Seabed repetitive mapping surveys between 1979 and 1990 and again from 2001 to 2008 have led to the identification of 17,047 new ice scour (gouge) events across the Canadian Beaufort Shelf. Of these, 290 are extreme scour events with depths ≥ 2.0 m, which represents approximately 1.7% of the total new scour population. Extreme scour events were spatially correlated with geotechnical zonation, bathymetry, shelf gradient, seabed sediment type, surficial sediment thickness, and sea-ice regime. The Beaufort shelf is divided into four geotechnical regions: Eastern Shelf, Western Shelf, Mackenzie Trough and Yukon Shelf.

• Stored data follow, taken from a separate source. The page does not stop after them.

Simulation summary

compound & space group & system & method & remark & result & experiment \\
\hline
Pb$_2$InLiO$_6$ & R3, rhombohedral & Hg$_{\mathrm{In}}$, 1/4 substitution & DFT-r2SCAN & - & total spin magnetic moment of the cell 1 μB; max. atomic spin moment m$_s$ 0.171 μB & - \\
AuIrBa$_2$Ge & P4/nmm, tetragonal & - & DFT-PBEsol & - & volume 30 Å3/atom & - \\
ThOHCl & R-3m & neutral Cl vacancy, 32-atom cell, from the pure elements & optPBE-vdW & - & formation enthalpy 4.4 eV & - \\
ScBa$_2$O$_4$ & I4/mmm, tetragonal & (100) surface, 4.1 Å slab & HSE03 & doubtful: it includes the strain energy of another functional's geometry & surface energy σ 0.7 J m-2 & - \\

Of the 290 extreme scours, 9 occur in the Eastern Shelf region, 275 occur in the Western Shelf region, 2 in the Mackenzie Trough and 4 on the Yukon Shelf. Bathymetrically, extreme scours occur between 17m to 36m on the Eastern Shelf and 11m to 50m water depth on the Western Shelf. Extreme scours in the Mackenzie Trough occur between 14m to 17m of water, and 29m to 33m on the Yukon Shelf. In general, gouge depth increases with decreasing surficial sediment grain size. Almost 96% of the extreme scours occur in clay. Sub-bottom profiler data provides evidence that a relatively thick sequence of sediments overlying a competent layer allows for deeper scours. The regional gradient of the Canadian Beaufort Shelf is very low with a ratio of approximately 1m per 1km. The low gradient is shelf wide and does not appear to have a major impact on the spatial distribution of extreme events. From a sea-ice perspective, the majority of extreme events are confined to the transition zone between 8m and 35m water depth where multiyear and first year ice ridging is most prevalent. Bathymetry, ice-regime and geotechnical zonation factors show the greatest correlations with extreme events. They combine to limit the spatial distribution of extreme scour (gouge) events. These factors may also play a role in limiting the depth of these extreme ice scouring events.